*** Text excerpt ***

The non-transitory memory may be physical devices used to store programs (e.g., sequences of instructions) or data (e.g., program state information) on a temporary or permanent basis for use by a computing device. The non-transitory memory may be volatile and/or non-volatile addressable semiconductor memory. Examples of non-volatile memory include, but are not limited to, flash memory and read-only memory (ROM)/programmable read-only memory (PROM)/erasable programmable read-only memory (EPROM)/electronically erasable programmable read-only memory (EEPROM) (e.g., typically used for firmware, such as boot programs). Examples of volatile memory include, but are not limited to, random access memory (RAM), dynamic random access memory (DRAM), static random access memory (SRAM), phase change memory (PCM) as well as disks or tapes.
These computer programs (also known as programs, software, software applications or code) include machine instructions for a programmable processor, and can be implemented in a high-level procedural and/or object-oriented programming language, and/or in assembly/machine language. As used herein, the terms “machine-readable medium” and “computer-readable medium” refer to any computer program product, non-transitory computer readable medium, apparatus and/or device (e.g., magnetic discs, optical disks, memory, Programmable Logic Devices (PLDs)) used to provide machine instructions and/or data to a programmable processor, including a machine-readable medium that receives machine instructions as a machine-readable signal. The term “machine-readable signal” refers to any signal used to provide machine instructions and/or data to a programmable processor.
Various implementations of the systems and techniques described herein can be realized in digital electronic and/or optical circuitry, integrated circuitry, specially designed ASICS (application specific integrated circuits), computer hardware, firmware, software, and/or combinations thereof. These various implementations can include implementation in one or more computer programs that are executable and/or interpretable on a programmable system including at least one programmable processor, which may be special or general purpose, coupled to receive data and instructions from, and to transmit data and instructions to, a storage system, at least one input device, and at least one output device.
The processes and logic flows described in this specification can be performed by one or more programmable processors, also referred to as data processing hardware, executing one or more computer programs to perform functions by operating on input data and generating output. The processes and logic flows can also be performed by special purpose logic circuitry, e.g., an FPGA (field programmable gate array) or an ASIC (application specific integrated circuit). Processors suitable for the execution of a computer program include, by way of example, both general and special purpose microprocessors, and any one or more processors of any kind of digital computer. Generally, a processor will receive instructions and data from a read only memory or a random access memory or both. The essential elements of a computer are a processor for performing instructions and one or more memory devices for storing instructions and data. Generally, a computer will also include, or be operatively coupled to receive data from or transfer data to, or both, one or more mass storage devices for storing data, e.g., magnetic, magneto optical disks, or optical disks. However, a computer need not have such devices. Computer readable media suitable for storing computer program instructions and data include all forms of non-volatile memory, media and memory devices, including by way of example semiconductor memory devices, e.g., EPROM, EEPROM, and flash memory devices; magnetic disks, e.g., internal hard disks or removable disks; magneto optical disks; and CD ROM and DVD-ROM disks. The processor and the memory can be supplemented by, or incorporated in, special purpose logic circuitry.

*** End of Text excerpt ***

- _Exercise directions_
Using the text excerpt on computer memory, programs and processors, answer these questions in full sentences.
1. What are the two examples of non-volatile memory that come right after "include, but are not limited to" (give the first by name and the second with its abbreviation)?
2. How is the term "machine-readable signal" defined?
3. By what other name are the programmable processors that perform the processes and logic flows also known?

*** Data block ***

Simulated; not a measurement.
{"formula": "VP4O12", "space_group": "C2/c", "property": "magnetic ground state among collinear orders", "method": {"name": "r²SCAN+U (U = 1 eV on V)", "program": "dft", "known_error": "On oxides and halides with a U in our tests, it told rightly whether a magnet has a net moment or is an antiferromagnet in 158 of 184, missed measured ordered moments by 0.3 μB on average, and gave an order to 10 of 11 that really have none. Its competing phases and elements may have used any of our builds. Put on one zero, their energies agreed within 0.13 meV per atom in nine of ten, but about one magnetic run in fifty ended in another state."}, "notes": ["The moments are spins alone, and a site's is that within a sphere whose radius is about 0.4 of its atom's shortest bond.", "A label such as O5 counts that element's sites, in the structure's order.", "A U can give moments to a compound with one d electron that really has none, as it does the metal SrVO₃, and VO₂, whose ions really pair."], "caution": "Some of these results are doubtful; see the notes after them.", "structure": {"cell": {"a": 11.736, "b": 8.18, "c": 10.103, "beta": 120.19}, "sites": [["V", "4e", 0, 0.0563, 0.25], ["P", "8f", 0.0026, 0.2563, 0.9758], ["P", "8f", 0.2055, 0.4826, 0.1867], ["O", "8f", 0.0225, 0.2274, 0.3946], ["O", "8f", 0.0235, 0.114, 0.8994], ["O", "8f", 0.1066, 0.3683, 0.6514], ["O", "8f", 0.1305, 0.3689, 0.0377], ["O", "8f", 0.1792, 0.05, 0.3269], ["O", "8f", 0.2363, 0.4059, 0.3307]], "relaxed_in": "r²SCAN+U (U = 1 eV on V)", "starting_structure": "a calculated one from the Materials Project"}, "values": {"magnetic_order": "antiferromagnetic", "kind_of_order_is_decided_in_this_method": true, "net_moment_μB_per_formula_unit": 0.0, "site_moments_μB": {"V": [0.82, -0.82], "O5": [0.03, -0.03]}, "list_of_orders": [{"order": "the ground state's order (spins opposed in all of the V–V pairs at 5.13 Å and all at 6.34 Å)", "energy_meV_per_magnetic_atom": -1.5}, {"order": "spins opposed in all of the V–V pairs at 5.13 Å and half at 6.34 Å", "energy_meV_per_magnetic_atom": -1.5}, {"order": "spins opposed in all of the V–V pairs at 5.13 Å and none at 6.34 Å", "energy_meV_per_magnetic_atom": -1.4}, {"order": "spins opposed in half of the V–V pairs at 5.13 Å and half at 6.34 Å", "energy_meV_per_magnetic_atom": -0.8}, {"order": "parallel spins", "energy_meV_per_magnetic_atom": 0}]}, "ground_state": {"method": "r²SCAN+U", "program": "dft", "energy_above_hull_meV_per_atom": 19}, "notes_on_the_results": {"notes": ["By their coarse meshes of k-points, the list's energies can be several meV off.", "Spins are opposed in all of the V–V pairs at 5.13 Å and in all at 6.34 Å. The spins form alternating (001) layers, 4.4 Å apart.", "This is the lowest state found from 11 collinear starts. The list's distances and energies, per V, are from rougher runs with fewer k-points, on the structure relaxed from parallel spins. With the full k-points, and relaxed only where that promised a gain, this state lies 1.5 meV per V below parallel spins. Relaxing this order promised next to no gain, so its structure is the one to which the parallel start relaxed. The list leaves out further states, from −0.7 up.", "The electrons with a U may settle in several states, and this is the lowest that a search found in this cell."]}}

*** End of Data block ***

- _Answer to this problem_
1. The two examples are flash memory and read-only memory (ROM).
2. The term refers to any signal used to provide machine instructions and/or data to a programmable processor.
3. They are also referred to as data processing hardware.